**AIM OF THE EXERCISE:** Repeat precisely the span of lines below that opens with the line containing "mean distance from Hf" and closes with the line containing "(G₀W₀@PBEsol) | - | 7.607 | - |", both included.

Collected data:
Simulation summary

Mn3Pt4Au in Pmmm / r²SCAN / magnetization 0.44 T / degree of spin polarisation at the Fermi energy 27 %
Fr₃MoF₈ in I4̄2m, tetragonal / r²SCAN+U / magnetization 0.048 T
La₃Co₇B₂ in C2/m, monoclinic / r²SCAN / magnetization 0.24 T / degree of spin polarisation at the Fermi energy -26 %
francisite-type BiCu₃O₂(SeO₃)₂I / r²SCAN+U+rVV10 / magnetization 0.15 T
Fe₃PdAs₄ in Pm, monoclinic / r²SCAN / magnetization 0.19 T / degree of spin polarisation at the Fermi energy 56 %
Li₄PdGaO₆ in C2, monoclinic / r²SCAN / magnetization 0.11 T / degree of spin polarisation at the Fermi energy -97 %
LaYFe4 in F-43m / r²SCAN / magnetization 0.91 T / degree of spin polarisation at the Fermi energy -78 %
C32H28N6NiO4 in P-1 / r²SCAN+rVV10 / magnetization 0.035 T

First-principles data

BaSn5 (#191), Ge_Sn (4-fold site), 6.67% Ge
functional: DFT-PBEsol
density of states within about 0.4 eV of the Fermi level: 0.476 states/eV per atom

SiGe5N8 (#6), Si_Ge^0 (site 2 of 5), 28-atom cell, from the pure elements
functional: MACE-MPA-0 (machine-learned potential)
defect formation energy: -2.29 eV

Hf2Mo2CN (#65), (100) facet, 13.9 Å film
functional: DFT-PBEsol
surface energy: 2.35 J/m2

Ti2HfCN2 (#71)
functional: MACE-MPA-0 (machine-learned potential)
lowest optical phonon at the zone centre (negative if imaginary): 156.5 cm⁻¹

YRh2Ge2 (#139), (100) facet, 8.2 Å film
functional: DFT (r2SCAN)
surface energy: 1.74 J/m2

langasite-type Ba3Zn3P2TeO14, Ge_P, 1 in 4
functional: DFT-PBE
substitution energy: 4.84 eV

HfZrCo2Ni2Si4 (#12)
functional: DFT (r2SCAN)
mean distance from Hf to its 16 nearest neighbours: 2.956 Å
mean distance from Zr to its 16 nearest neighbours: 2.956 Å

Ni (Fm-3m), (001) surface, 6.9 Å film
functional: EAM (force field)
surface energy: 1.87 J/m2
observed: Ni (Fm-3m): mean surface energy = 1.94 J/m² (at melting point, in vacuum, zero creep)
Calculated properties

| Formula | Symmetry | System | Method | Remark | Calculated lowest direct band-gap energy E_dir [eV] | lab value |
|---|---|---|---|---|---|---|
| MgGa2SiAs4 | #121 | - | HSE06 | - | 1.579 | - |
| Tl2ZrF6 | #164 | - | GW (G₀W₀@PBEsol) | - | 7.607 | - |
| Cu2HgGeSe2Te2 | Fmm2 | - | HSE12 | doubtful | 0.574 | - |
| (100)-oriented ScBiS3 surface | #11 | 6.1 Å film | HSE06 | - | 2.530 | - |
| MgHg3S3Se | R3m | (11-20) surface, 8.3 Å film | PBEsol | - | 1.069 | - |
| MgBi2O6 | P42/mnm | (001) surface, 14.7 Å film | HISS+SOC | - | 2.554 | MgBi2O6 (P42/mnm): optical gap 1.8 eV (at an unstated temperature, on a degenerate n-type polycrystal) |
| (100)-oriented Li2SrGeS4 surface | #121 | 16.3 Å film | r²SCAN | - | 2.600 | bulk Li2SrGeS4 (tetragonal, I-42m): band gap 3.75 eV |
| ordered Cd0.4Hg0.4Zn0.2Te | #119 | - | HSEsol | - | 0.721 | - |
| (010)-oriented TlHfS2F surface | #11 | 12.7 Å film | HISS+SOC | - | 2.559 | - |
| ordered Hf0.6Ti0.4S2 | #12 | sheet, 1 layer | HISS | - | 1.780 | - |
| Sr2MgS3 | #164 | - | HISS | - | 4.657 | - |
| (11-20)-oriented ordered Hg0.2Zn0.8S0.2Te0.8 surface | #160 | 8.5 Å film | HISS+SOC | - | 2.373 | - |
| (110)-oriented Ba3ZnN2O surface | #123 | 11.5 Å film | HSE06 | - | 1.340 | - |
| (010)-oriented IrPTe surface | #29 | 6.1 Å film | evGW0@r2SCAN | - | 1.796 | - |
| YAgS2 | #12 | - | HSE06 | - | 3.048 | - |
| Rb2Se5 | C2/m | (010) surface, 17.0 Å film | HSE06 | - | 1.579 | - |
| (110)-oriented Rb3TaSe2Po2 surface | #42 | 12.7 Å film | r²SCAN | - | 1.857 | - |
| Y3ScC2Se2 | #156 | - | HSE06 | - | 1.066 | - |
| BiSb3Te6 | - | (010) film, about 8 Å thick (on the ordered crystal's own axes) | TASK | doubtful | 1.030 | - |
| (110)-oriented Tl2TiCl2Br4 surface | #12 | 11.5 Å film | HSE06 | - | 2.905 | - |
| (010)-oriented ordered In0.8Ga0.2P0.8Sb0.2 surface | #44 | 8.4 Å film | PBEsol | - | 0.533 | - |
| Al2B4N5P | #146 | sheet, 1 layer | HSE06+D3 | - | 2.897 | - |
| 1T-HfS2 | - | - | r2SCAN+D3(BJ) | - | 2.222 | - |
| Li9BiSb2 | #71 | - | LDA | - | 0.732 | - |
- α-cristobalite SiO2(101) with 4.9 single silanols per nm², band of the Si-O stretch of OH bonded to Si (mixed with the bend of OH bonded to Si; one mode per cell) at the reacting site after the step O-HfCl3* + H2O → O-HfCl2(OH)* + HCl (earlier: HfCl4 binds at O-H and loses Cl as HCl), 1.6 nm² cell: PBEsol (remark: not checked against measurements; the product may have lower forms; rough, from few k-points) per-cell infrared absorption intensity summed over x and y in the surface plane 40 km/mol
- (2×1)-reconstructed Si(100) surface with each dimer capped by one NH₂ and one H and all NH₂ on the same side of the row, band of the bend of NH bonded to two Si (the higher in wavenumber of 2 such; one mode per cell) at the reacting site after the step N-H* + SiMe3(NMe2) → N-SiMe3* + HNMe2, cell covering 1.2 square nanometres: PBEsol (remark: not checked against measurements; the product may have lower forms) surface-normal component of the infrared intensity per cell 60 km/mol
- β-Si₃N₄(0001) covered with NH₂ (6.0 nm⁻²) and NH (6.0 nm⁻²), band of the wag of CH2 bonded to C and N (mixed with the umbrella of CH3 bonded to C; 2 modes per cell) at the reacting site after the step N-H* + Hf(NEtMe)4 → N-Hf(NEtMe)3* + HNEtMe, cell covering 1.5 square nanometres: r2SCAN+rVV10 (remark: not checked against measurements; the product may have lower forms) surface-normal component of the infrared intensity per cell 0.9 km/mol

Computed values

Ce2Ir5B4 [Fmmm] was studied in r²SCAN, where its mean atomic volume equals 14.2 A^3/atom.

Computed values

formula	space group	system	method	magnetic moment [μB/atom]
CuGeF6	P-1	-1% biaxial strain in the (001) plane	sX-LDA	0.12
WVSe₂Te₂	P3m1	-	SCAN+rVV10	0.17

* * *

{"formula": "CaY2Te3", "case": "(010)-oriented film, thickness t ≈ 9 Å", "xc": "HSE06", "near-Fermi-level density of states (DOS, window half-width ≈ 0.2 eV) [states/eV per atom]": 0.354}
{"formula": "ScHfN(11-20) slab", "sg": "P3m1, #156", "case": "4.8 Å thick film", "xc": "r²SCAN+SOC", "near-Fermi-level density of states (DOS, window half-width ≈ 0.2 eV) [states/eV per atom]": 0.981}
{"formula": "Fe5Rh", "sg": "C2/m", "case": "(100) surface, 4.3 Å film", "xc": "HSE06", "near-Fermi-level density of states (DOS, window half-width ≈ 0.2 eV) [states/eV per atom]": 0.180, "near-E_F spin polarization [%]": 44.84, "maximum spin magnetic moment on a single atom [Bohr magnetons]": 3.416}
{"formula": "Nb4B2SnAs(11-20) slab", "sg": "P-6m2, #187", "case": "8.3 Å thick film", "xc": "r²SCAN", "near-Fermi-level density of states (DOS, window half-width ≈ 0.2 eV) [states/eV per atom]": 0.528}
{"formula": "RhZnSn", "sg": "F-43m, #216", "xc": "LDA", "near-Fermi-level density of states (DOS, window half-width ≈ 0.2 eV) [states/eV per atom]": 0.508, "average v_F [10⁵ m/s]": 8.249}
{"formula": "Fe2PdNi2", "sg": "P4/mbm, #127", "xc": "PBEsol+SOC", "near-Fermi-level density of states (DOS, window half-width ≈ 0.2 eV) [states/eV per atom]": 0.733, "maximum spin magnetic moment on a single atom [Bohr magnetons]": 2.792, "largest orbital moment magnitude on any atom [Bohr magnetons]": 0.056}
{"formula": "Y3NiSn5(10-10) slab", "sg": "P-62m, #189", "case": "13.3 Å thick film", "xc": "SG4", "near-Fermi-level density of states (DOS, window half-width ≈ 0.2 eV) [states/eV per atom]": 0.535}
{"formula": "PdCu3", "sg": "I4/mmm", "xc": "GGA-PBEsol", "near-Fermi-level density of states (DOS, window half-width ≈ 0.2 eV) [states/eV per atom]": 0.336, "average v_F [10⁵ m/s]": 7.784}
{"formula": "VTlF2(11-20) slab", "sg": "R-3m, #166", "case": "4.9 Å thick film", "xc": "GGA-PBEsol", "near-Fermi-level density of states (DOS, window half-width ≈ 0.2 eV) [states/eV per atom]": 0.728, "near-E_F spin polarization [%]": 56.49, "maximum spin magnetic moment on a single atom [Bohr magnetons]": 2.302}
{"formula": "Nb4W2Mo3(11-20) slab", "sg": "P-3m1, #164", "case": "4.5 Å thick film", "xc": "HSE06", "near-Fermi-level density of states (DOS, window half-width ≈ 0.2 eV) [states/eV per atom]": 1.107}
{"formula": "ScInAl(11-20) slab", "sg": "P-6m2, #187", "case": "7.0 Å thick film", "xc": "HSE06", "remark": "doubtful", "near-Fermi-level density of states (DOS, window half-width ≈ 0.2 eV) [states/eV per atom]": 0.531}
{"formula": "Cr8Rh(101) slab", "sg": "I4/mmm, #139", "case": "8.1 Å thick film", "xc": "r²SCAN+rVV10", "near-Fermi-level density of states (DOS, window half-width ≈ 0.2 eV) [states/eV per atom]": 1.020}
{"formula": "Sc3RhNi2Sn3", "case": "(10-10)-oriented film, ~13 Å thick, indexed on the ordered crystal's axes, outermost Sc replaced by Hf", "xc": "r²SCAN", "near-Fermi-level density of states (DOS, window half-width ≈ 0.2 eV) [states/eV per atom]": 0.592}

...

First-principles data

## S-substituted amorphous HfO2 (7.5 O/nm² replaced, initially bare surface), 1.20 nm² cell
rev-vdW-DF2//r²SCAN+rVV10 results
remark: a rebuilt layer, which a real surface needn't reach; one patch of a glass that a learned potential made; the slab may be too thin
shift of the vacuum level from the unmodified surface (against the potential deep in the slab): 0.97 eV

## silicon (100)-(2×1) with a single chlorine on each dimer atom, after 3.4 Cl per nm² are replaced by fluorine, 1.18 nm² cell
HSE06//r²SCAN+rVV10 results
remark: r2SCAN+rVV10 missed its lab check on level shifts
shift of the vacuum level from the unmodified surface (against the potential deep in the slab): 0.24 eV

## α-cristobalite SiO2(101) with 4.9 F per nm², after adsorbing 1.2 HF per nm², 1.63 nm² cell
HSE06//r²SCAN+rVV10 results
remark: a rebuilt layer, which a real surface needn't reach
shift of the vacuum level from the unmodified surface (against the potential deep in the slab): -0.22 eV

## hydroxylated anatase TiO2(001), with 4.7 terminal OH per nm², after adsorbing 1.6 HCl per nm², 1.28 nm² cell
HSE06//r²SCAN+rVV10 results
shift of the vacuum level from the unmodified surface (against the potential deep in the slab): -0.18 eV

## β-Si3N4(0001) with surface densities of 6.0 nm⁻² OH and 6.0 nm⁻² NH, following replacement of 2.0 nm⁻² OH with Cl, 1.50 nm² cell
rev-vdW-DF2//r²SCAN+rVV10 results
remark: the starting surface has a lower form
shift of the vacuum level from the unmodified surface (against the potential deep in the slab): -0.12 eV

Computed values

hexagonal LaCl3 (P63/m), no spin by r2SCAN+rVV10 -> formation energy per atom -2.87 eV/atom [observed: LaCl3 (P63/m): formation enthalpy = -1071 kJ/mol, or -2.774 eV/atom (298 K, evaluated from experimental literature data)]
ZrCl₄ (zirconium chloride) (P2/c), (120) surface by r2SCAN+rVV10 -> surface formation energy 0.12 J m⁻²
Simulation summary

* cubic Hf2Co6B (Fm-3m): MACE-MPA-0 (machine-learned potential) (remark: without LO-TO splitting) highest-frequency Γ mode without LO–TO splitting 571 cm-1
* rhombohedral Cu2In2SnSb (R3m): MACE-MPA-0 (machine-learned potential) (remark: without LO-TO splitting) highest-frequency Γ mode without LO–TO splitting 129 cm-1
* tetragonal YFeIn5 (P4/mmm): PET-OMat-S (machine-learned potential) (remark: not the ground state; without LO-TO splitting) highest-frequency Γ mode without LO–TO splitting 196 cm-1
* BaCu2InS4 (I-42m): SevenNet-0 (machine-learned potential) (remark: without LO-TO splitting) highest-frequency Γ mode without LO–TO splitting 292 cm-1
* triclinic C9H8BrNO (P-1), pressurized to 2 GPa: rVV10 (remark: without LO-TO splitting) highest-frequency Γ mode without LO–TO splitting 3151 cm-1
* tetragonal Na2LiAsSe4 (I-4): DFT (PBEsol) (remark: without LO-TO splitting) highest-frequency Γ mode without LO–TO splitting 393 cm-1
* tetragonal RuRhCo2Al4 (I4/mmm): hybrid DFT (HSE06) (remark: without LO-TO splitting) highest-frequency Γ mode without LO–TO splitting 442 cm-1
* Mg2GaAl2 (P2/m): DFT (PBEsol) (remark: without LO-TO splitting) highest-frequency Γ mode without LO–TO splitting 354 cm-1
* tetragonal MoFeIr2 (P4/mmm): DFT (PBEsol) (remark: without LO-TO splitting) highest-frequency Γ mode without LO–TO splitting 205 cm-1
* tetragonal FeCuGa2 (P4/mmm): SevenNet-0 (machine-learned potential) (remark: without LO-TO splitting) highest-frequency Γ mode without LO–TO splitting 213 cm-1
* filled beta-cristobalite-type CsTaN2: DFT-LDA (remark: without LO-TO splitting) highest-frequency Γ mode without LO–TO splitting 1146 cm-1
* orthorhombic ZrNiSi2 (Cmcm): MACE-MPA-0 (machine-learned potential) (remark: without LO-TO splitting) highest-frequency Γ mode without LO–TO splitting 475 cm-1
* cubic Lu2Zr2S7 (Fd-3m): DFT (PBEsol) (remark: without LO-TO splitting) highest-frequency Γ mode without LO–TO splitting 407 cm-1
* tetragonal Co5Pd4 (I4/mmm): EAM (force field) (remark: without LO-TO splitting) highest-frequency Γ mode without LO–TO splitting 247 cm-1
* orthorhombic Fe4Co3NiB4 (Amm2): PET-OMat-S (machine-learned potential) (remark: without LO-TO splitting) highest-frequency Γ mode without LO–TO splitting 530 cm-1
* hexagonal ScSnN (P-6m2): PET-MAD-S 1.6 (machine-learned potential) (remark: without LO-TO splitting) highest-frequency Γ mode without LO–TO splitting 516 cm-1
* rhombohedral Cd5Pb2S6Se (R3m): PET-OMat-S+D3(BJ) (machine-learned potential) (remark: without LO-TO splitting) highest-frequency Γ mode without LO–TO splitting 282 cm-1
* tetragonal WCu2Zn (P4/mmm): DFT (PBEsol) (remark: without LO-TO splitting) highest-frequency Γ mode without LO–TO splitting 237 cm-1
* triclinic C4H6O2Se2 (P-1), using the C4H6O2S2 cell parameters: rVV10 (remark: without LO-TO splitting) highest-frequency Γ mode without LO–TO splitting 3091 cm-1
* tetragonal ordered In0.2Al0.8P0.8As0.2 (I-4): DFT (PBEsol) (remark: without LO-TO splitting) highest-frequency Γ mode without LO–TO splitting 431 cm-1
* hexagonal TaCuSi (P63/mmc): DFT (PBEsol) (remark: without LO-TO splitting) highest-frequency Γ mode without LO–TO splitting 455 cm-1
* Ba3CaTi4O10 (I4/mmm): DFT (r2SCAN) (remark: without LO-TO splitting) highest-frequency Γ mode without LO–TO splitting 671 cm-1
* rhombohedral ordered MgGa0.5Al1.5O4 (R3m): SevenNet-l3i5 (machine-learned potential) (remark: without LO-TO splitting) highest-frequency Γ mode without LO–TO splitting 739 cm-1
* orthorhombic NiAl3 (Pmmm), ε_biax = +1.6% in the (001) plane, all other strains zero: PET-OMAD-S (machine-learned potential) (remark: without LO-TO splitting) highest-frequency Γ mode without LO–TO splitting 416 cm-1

**COMPLETED TASK:**
mean distance from Hf to its 16 nearest neighbours: 2.956 Å
mean distance from Zr to its 16 nearest neighbours: 2.956 Å

Ni (Fm-3m), (001) surface, 6.9 Å film
functional: EAM (force field)
surface energy: 1.87 J/m2
observed: Ni (Fm-3m): mean surface energy = 1.94 J/m² (at melting point, in vacuum, zero creep)
Calculated properties

| Formula | Symmetry | System | Method | Remark | Calculated lowest direct band-gap energy E_dir [eV] | lab value |
|---|---|---|---|---|---|---|
| MgGa2SiAs4 | #121 | - | HSE06 | - | 1.579 | - |
| Tl2ZrF6 | #164 | - | GW (G₀W₀@PBEsol) | - | 7.607 | - |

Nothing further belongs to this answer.